If I'm going to let them eat cake,
then I'm going to be the one to make it.
and so I did.
Pecan-Chocolate-Espresso Coffee Cake
recipe by The Back In The Day Bakery Cookbook - Cheryl & Griffith Day2 cups all-purpose flour
1 cup packed brown sugar
1/2 granulated sugar
1 stick butter (room temp)
3/4 teaspoon fine sea salt
3/4 cup chopped pecans, toasted & cooled
1 1/2 cups good quality dark chocolate- finely chopped
2 teaspoons espresso powder
1 teaspoon baking soda
1 cup buttermilk (room temp)
1 egg (room temp)
1/2 teaspoon vanilla extract
1/2 teaspoon almond extract
Preheat oven to 350°F
Butter an 8x8 baking pan and cut a piece of parchment paper to line the bottom.
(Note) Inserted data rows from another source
Formula  Symmetry  Case  Method  Atomic volume [Å³/atom]
TaVNi6  P21/m  2 + 2 superlattice  PET-OMat-S (machine-learned potential)  12
Ga<sub>2</sub>SbAs  P3m1  1 + 1 superlattice  PBEsol  26
InAgAuCu  Pmm2  1 + 1 superlattice  PBEsol  17
TiZrHf<sub>4</sub>N<sub>2</sub>  Cmmm  2 + 2 superlattice  HSE06  17
CuIrTi<sub>2</sub>Zr<sub>2</sub>  Pmm2  2 + 2 superlattice  r2SCAN  17
Ca2SiGeO6  R-3m  2 + 2 superlattice  SCAN  10
Mo2Ag2CuAl3  P4mm  -  r2SCAN  15
BiGd<sub>4</sub>SbO<sub>4</sub>  Pmmn  2 + 2 superlattice  PBEsol  20
CdMg<sub>3</sub>Ca<sub>4</sub>  Im-3m  -  HSE06  31
TiZnMg2  P4/mmm  -  HSE06  18
Ta2SnMoS6Se2  Pm  1 + 1 superlattice  r2SCAN+rVV10  21
Ga<sub>4</sub>P<sub>2</sub>SbAs  Pm  2 + 2 superlattice  PET-OMAD-S (machine-learned potential)  23
PtSrSi<sub>2</sub>Ge  I4mm  -  HSEsol  19
Hf2Ru2SiGe  P-6m2  1 + 1 superlattice  PBEsol  16
Mo<sub>2</sub>ZnMnO<sub>8</sub>  P2  1 + 1 superlattice  r2SCAN  11
Mo<sub>4</sub>Nb  I4/m  -  SG4  16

Break out the KitchenAide monster and mix together the flour, sugars, butter and salt until it looks like a coarse meal.
or little pebbles.
or wet sand.
(basically, don't cream it to a uniform consistency. Leave it loosey goosey)
Then scoop out about a cup of this and mix it with the pecans, chocolate and espresso.
Take a little taste to make sure it's right.
(by the way, this tasting step is completely unnecessary. But it will make you happy.)
This is the crumb topping.
Finish the batter by adding the rest of the ingredients, but only mix it until it just comes together.
Pour it into the baking pan you prepared earlier.
(you did do that right? If not, go ahead and do it now. I can wait.)
Sprinkle on the crumb topping.
Bake for 40 minutes. You can test for doneness : a knife inserted in the center will come out clean.